If A and B are addressing a public issue, each is obligated to respect (without necessarily agreeing with) the opinions of the other — but only to the extent that both are willing to hear and engage all elements of the argument freely and without prejudice.

The general case:

1) A offers a counterpoint to a claim by B. B takes the counterpoint into consideration, studying and evaluating this response by A. (A's counterpoint has been, in its turn, an element of A's obligation to respect B's argument.) A remains under the default obligation to respect B's further response.

Alternatively:

2) A offers a counterpoint to B. B does not substantively engage A's counterpoint, but summarily and without examination rejects its validity. A is thenceforward under no logical or ethical obligation to consider B's opinion.

Discussion:

Currently, the most commonly seen example of failure to engage is by dismissing an interlocutor's argument as evidence of, or an element of, a "conspiracy theory". Here, lifted bodily from Wikipedia, is a definition of that term:

*A conspiracy theory is an explanatory proposition that accuses two or more persons, a group, or an organization of having caused or covered up, through secret planning and deliberate action, an illegal or harmful event or situation.*

Note that nothing about the definition merits automatic ridicule or summary dismissal of the theory in question. In fact, by this definition, both the National Commission on Terrorist Attacks official account of 9/11, and the many dissident accounts that infer, for example, Bush Administration collusion in the events, are conspiracy theories. The Warren Commission Report on the JFK assassination, and the many dissident versions involving U.S. agency plots, are likewise conspiracy theories.

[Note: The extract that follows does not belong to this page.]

Computed values

1. Sb2STe2, Zn substituting for Sb (5-fold site) in a sheet, 1 in 12: PBE (remark: doubtful) WF 5.26 eV
2. Ga$_{3}$AlN$_{4}$(010) (space group Cm), 6.3 Å slab: PBEsol average nearest-neighbor distance 1.857 angstrom, height difference between the highest and lowest nuclei in the film 4.860 angstrom, shortest interatomic distance 1.793 angstrom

A refusal to hear anything from either the 9/11 Commission Report or the Warren Commission Report, on the grounds that both are conspiracy theories and not worth thinking about, would strike most well-meaning citizens as eccentric. Yet only a tiny percentage of Americans — and practically none of the U.S. mass media — have ever greeted any substantive challenge to those official accounts except dismissively.

My favorite case in point is the utterly unexplained (to me) pulverization of WTC Buildings 1, 2 and 7 on 9/11. No theory of energy transfer that squares with what I'm pretty sure I learned in high school physics can account for so much as the collapses. The further reduction of concrete to powder is not just implausible in the official scenario; it's at least an order of magnitude beyond being accounted for by the energy present in the system when the collapses began.

Here then comes the establishment, not with a physics lesson that'll tell me where I'm wrong, but with a sad shake of the head that I should be inferring, by extension, a plot so elaborately cynical, large and complex that it could not believably have been hatched, kept hidden, and successfully brought off by anyone.

But I'm not inferring anything. I just want to have the physics explained to my satisfaction, and to the satisfaction of any high school graduate willing to think about it.

Not willing to think about it?

Then I don't give a rat's ass about your opinion on this subject.

And if you're comfortable with swallowing received wisdom unskeptically, I'm suspicious of your other opinions as well.